Friday, August 24, 2007

Stark Contrasts? The Gospel and the Privileged





Is there hope for the privileged?

Sometimes you hear that the privileged and educated are not open to the gospel. It is almost a truism in some circles that open people are poor, less educated, and rural. When you look around the areas of the world where there are populations of new believers, that mostly appears to be the case. Philip Jenkins, author of The Next Christendom, goes so far as to say that: “By 2050… [the world’s average Christian] …is above all likely to be an extremely poor person...” (1)

Some have been relating to sections of the world’s middle and upper classes for decades without seeing a single person coming to faith in Christ, and few continuing in their faith. This is no small matter since for example in India the upper and middle class is possibly 300 million people strong (roughly the same as the entire population of the United States.)


Some encouragement from the early church.

I’ve recently been reading a book called The Rise of Christianity: How the Obscure, Marginal, Jesus Movement Became the Dominant Religious Force in the Western World in a Few Centuries by Rodney Stark. Reading Stark’s study of the early church has encouraged me to harbor hope for the urban privileged and educated. The overall thrust of the Bible certainly has a special concern for the poor, but it also states that God loves the whole world. There are instances of God redeeming rulers, priests, tax-collectors, and apparently large privileged urban populations.

Stark argues that a consensus has developed among New Testament historians that the early church was not mainly made up of the poor and uneducated, but rather the early church was based in the middle and upper classes, was relatively privileged, educated and highly urban. He also notes that statistically there is no reason to believe there were any rapid mass movements to the faith happening. The numbers could have been extremely small in the early years and with only very modest growth rate could have reached half the population of the Roman Empire by the middle of the fourth century. Both of these points encouraged me that those relating to the educated middle classes of the world are not wasting their time. And even if there are only small handfuls of Christ-followers in the early decades, this is not very different from how things went in a movement that changed a whole civilization. We needn’t write off the world’s cities, educated and privileged. They seemed to have been on God’s heart in significant ways in the history of His people.


-Sdawg

(This was a guest post authorized by the Swooping Crane.)


NOTES

1. “Companions of Life” [http://www.christianvisionproject.com/2007/03/companions_of_life.html]

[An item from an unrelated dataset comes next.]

When KAlS2 (I-4m2, No. 119) is calculated with GGA-PBEsol, the bulk modulus is 44 GPa. We ran r²SCAN on LaCN2F (P2_1/m, No. 11) and found that its lattice constant a is 5.399 Å, its lattice constant b is 3.984 Å, its lattice constant c is 6.475 Å, its density is 4.877 g/cm³, its mean distance to the nearest neighbour is 1.702 Å and its β of the conventional cell is 104.6 °. We ran rVV10 on LiAsCO (Cmcm, No. 63) and found that its formation energy is -0.55 eV per atom. We ran r²SCAN on Cd3Hg5S6Se2 (P3m1, No. 156) (remark: without LO-TO splitting) and found that its highest zone-center phonon is 286 cm⁻¹. When Mg2GeO4 (Cmc21) (on the lattice of Mg2SiO4) is calculated with HSE06, the calculated band gap is 6.09 eV. In the lab, Mg2GeO4 (spinel, Fd-3m) shows an optical gap of 5.1 eV (film, spectroscopic ellipsometry). When MgLa2SiO6 (R-3, No. 148) is calculated with MACE-MPA-0 (machine-learned potential), the volume is 11.3 Å³ per atom. We ran PBEsol+DMFT on TaRh (P21/m) and found that its largest lasting moment of a d shell in the paramagnet is 0.048 μB, its largest instantaneous moment of a d shell is 1.257 μB and its mass enhancement of the quasiparticles is 1.037. We ran GGA-PBEsol on K3YNb2O8 (P-3m1, No. 164) and found that its formation energy is -2.65 eV per atom. When Ca3Cd (Pm-3m, No. 221) is calculated with GGA-PBEsol, the volume is 32.6 Å³ per atom. When Ba2AgO4 (I4/mmm, No. 139) is calculated with HSE06, the formation energy is -1.45 eV per atom. We ran OFR2 on RuPb2 (I4/mcm) and found that its density of states within about 0.2 eV of the Fermi level is 0.854 states/eV per atom. When Zr4AlC2As (P-6m2, No. 187) (in the Zr4SnC2As lattice) is calculated with GGA-PBEsol, the density of states within about 0.2 eV of the Fermi level is 0.504 states/eV per atom. When half-Heusler TiCoAs (F-43m, No. 216) is calculated with OFR2, the formation energy is -0.91 eV per atom. When Cs2NaLiSe2 (P-4m2) is calculated with GGA-PBEsol, the hole mass (harmonic mean over directions) is 0.967 m_e, the shear modulus (Hill average) is 10.39 GPa, the Young's modulus (Hill average) is 26.70 GPa, the elastic constant C11 is 36.02 GPa and the elastic constant C12 is 11.39 GPa. When Ti3S3Se2Te (R3, No. 146) (external pressure of 1.5 GPa) is calculated with rVV10, the lowest optical phonon at the zone centre (negative if imaginary) is 98.78 cm⁻¹. When ZnAl2SeS3 (Cm) is calculated with r²SCAN, the density is 3.245 g/cm³, the mean distance to the nearest neighbour is 2.298 Å, the lattice constant a is 7.383 Å, the lattice constant b is 7.468 Å, the lattice constant c is 6.553 Å and the β of the conventional cell is 123.5 °. We ran WC on Na4BaAs2 (R-3m, No. 166) and found that its volume is 26.7 Å³ per atom. We ran GGA-PBEsol on Cs2ThBr5I (I4mm, No. 107) (under uniaxial strain of +0.8% in the [100] direction) and found that its volume is 40.1 Å³ per atom. When In2AlGaP2Sb2 (Pm, No. 6) is calculated with PET-OMat-S (machine-learned potential) (remark: without LO-TO splitting), the highest zone-center phonon is 344 cm⁻¹. We ran PET-MAD-S 1.6 (machine-learned potential) on SrPt4Ag (F-43m, No. 216) and found that its longitudinal speed of sound in a polycrystal is 3.942 km/s, its transverse speed of sound in a polycrystal is 2.089 km/s and its elastic Debye temperature is 262.8 K. We ran GGA-PBEsol on In4As3N (Pm-3m, No. 221) and found that its volume is 20.4 Å³ per atom. We ran GGA-PBEsol on RbScTe2 (P63/mmc) (+1.6% biaxial strain in the (0001) plane, other dimensions held) (remark: without LO-TO splitting) and found that its highest zone-center phonon is 233 cm⁻¹. We ran HSE06 on AcCuF6 (C2/m, No. 12) (external pressure of 5 GPa) and found that its longest distance from Ac to its first shell of neighbours is 2.673 Å and its change in volume is -4.301 %. We ran r²SCAN on LaAlF6 (R-3, No. 148) (remark: without LO-TO splitting) and found that its highest zone-center phonon is 633 cm⁻¹. When NaLiSe (R-3m, No. 166) is calculated with PBEsol+D3, the calculated band gap is 2.71 eV. We ran HSE06+BSE on LiCd2GaS4 (I-42m, No. 121) and found that its refractive index at 589 nm with excitons is 2.521. When TiSiC2 (R3m) (-1% biaxial strain in the (0001) plane) is calculated with rev-vdW-DF2, the energy relative to the unstrained cell is 3.059 meV/atom and the mean in-plane stress, positive in tension is -4.143 GPa. When 4H-SiC is calculated with RS-DDH, the calculated band gap is 3.27 eV. In the lab, it shows a band gap of 3.3 eV (4H, indirect). When YAuZnAl2 (I4mm, No. 107) is calculated with LDA, the volume is 18.2 Å³ per atom. When Ag2AlBTe4 (I-4) is calculated with r²SCAN, the static dielectric constant is 10.5. When CoPt7 (Fm-3m) is calculated with EAM (force field) (remark: without LO-TO splitting), the highest zone-center phonon is 197 cm⁻¹. We ran GGA-PBEsol on Mn4Al3Si (P4/mmm, No. 123) ((001)-plane biaxial strain: +1.5%) and found that its magnetic moment is 0.77 μB per atom.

Wednesday, August 22, 2007

Just one acceptable theory of atonement?

Increasingly—or so it seems to me—the penal substitution theory of atonement has become reified as the sole, legitimate theory accepted by “orthodox” Evangelicals. I have seen a number writings that indicate any openness to other theories of atonement is a departure from “biblical” Christianity. This is surprising to me. My theology and history classes indicated that a multiplicity of atonement theories have been propagated by well-known and highly respected theologians. Moreover, Scripture offers up several different word pictures for understanding the death of Jesus.

The fact that the penal substitution theory has become the only “correct” theory of atonement further confounded me as I discovered it to be a later development. In fact, two sources I consulted place its origins in the second millennium of Christian history. Don’t hear me wrong, I’m not saying that the penal substitution theory of atonement is wrong. I concede that there is amble evidence in Scripture to indicate that it is a viable theory. But, is it the only legitimate possibility?

Friday, August 17, 2007

A curious phenomenon

Using “Google Alerts” I come across a variety of blogs. Occasionally, there is a blog that is one of those ultra-conservative, anti-everything blogs. What I find very curious about those blogs is that, inevitably, those are the blogs that don’t have a place for comments. They are so concerned about accountability for heresy and wrong teaching, yet don’t offer their own writings up for critique or reproof. Hmmm…interesting.

Two blogs visited recently are of this nature: Jeremy Green’s http://sbcpastor.blogspot.com/2007/07/memorandum-camel-method.html and Ken Silva’s http://www.apprising.org/archives/2007/08/the_emerging_ch_6.html . Three things are striking about these blogs. First, their dogmatic views come at you like a bullet train with a steam roller attached to the front. Second, their views come across as uninformed. Their “research” comes only from written literature and then compared with stalwart theology of yester-century. Some of these bloggers need to get out and mingle with lostness for a while. And thirdly, the lack of any feedback loop (as mentioned above). I once had a friend that felt it was his duty to deliver the gospel to people no matter how understandable, and then the recipient is culpable to respond to it. It is as if I can quote John 3:16 to a bunch of people in a language not their own, and I am relieved of my responsibility to share the gospel. Conservatives are going to have to learn how to communicate their views to non-conservatives and be willing to take criticism.

This is not my usual kind of post, but I needed to get it off my chest.